Confessing the Attitudes of My Heart
I couldn’t pray for revival in our children’s lives without feeling like it was an incomplete prayer—I needed spiritual renewal as well.
For several years I was part of a mom’s prayer group in our school. We prayed for revival in our school and in our children’s lives.
Every time I would begin to pray the Lord always brought me back to myself. I couldn’t pray for revival in our children’s lives without feeling like it was an incomplete prayer—I needed spiritual renewal as well.
Then, in the fall of 1995, I began to sense God working in my life in an unusual way. For many years as a parent I had struggled with feelings of anger toward my children. I was diligent in rectifying my mistakes when I made them—for example, if I yelled at the children and shouldn’t have, or if I disciplined them out of anger, I would ask their forgiveness.
But now I realized that He wanted me to deal with the attitudes of my heart which had led to the anger. And, oh, that was difficult—to see my selfishness and my desperate need for Him.

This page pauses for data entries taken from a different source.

{"compound": "MgHgZnTe3", "space_group": "P3m1", "system": "(11-20) surface, 9.0 Å film", "method": "PET-MAD-S 1.6 (machine-learned potential)", "E_surf [J/m²]": 0.28}
{"compound": "Cd6S4TeSe", "space_group": "Cm", "method": "PET-MAD-S 1.6 (machine-learned potential)", "bulk modulus [GPa]": 63}
{"compound": "InAlAs2", "space_group": "R3m", "system": "Ge-for-In substitution (GeIn), biaxially strained by -1.2% in the (0001) plane ({111} in cubic notation), substituted fraction 1/7", "method": "DFT (PBEsol)", "remark": "doubtful: it includes the strain energy of another functional's geometry", "substitutional energy [eV]": 0.99}
{"compound": "Al3P2As", "space_group": "P3m1", "method": "DFT-LDA", "harmonic average of the effective mass of holes over crystal directions [m₀]": 0.302}
{"compound": "CaGa2", "system": "(10-10) slab, around 8 Å in thickness", "method": "DFT-LDA", "electron work function [eV]": 4.68}
{"compound": "HfNbO4", "space_group": "P2_1/c", "system": "(001) surface plane, 5.3 Å thick film", "method": "BLYP", "electron work function [eV]": 4.06}
{"compound": "NaIO2F2", "space_group": "Cmcm", "system": "Hg-for-Na substitution (HgNa), substituted fraction x = 1/4", "method": "r2SCAN meta-GGA", "remark": "doubtful", "cell spin magnetic moment [Bohr magnetons]": 1}
{"compound": "Ge5Si2C", "space_group": "P3m1", "system": "(11-20) surface plane, 9.4 Å thick film", "method": "DFT (PBEsol)", "nearest-neighbor distance averaged over all atoms [Å]": 2.237, "film thickness (nucleus to nucleus) [Å]": 8.719, "smallest interatomic separation [Å]": 1.837}
{"compound": "HfZr3O8", "space_group": "P-4m2", "system": "Y-for-Zr substitution (YZr) (site 2 of 2), substituted fraction x = 1/12", "method": "DFT (PBEsol)", "substitutional energy [eV]": 2.28}
{"compound": "Hf3TiN4", "space_group": "Pm-3m", "system": "O substituting for N (next to 4 Hf and 2 Ti), 1 in 16", "method": "DFT (PBE)", "lattice constant a [Å]": 4.491, "⟨d_NN⟩ (dopant site, 6-fold coordination) [Å]": 2.364, "relative change in mean atomic volume [%]": 0.357}
{"compound": "wurtzite InN", "space_group": "P63mc", "system": "(11-20) surface, 3.6 Å film", "method": "DFT (PBEsol)", "ionization potential [eV]": 5.52}
{"compound": "ZnBi2Te4", "space_group": "R-3m", "system": "atomically thin sheet, layer count 2", "method": "rev-vdW-DF2", "electron affinity (EA) [eV]": 4.65}
{"compound": "Cd2HfGeO6", "space_group": "R3", "method": "DFT-LDA", "m_e* [m₀]": 0.27}
{"compound": "Ga3Al2P5", "space_group": "Cm", "system": "neutral Ga-on-Al antisite (GaAl) (site 2 of 2), 30-atom supercell, referenced to the pure elements", "method": "PBEsol+D3(BJ)", "remark": "doubtful: it includes the strain energy of another functional's geometry", "defect formation energy [eV]": 0.34}
{"compound": "InAl2Sb3", "space_group": "Cm", "system": "neutral Al-on-In antisite, 30-atom cell", "method": "r2SCAN meta-GGA", "average nearest-neighbor outward relaxation at the defect site [Å]": -0.123, "max. displacement of host atoms [Å]": 0.124}
{"compound": "Ge3SSeTe", "space_group": "P3m1", "system": "(11-20) surface, 6.0 Å film", "method": "r2SCAN meta-GGA", "remark": "doubtful: it includes the strain energy of another functional's geometry", "E_surf [J/m²]": 0.28}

God directed me to gather my children together to confess this to them. So on the night before Thanksgiving we gathered in the living room. Dennis and I talked about how God had been working in our lives during the previous months. I told them I wanted to make sure nothing I had done in the past would hinder them from experiencing the fullness of God in their hearts. Through my tears I confessed my sinful attitudes, and asked for their forgiveness.
They had never seen me like I was that night. So I think they were a little stunned, a little shocked. But one by one each of them forgave me.
Now, looking back over the years, I can see how God has worked. My relationship with each child is much deeper—God’s peace is there. God began a process of spiritual renewal and awakening in our entire family that still continues.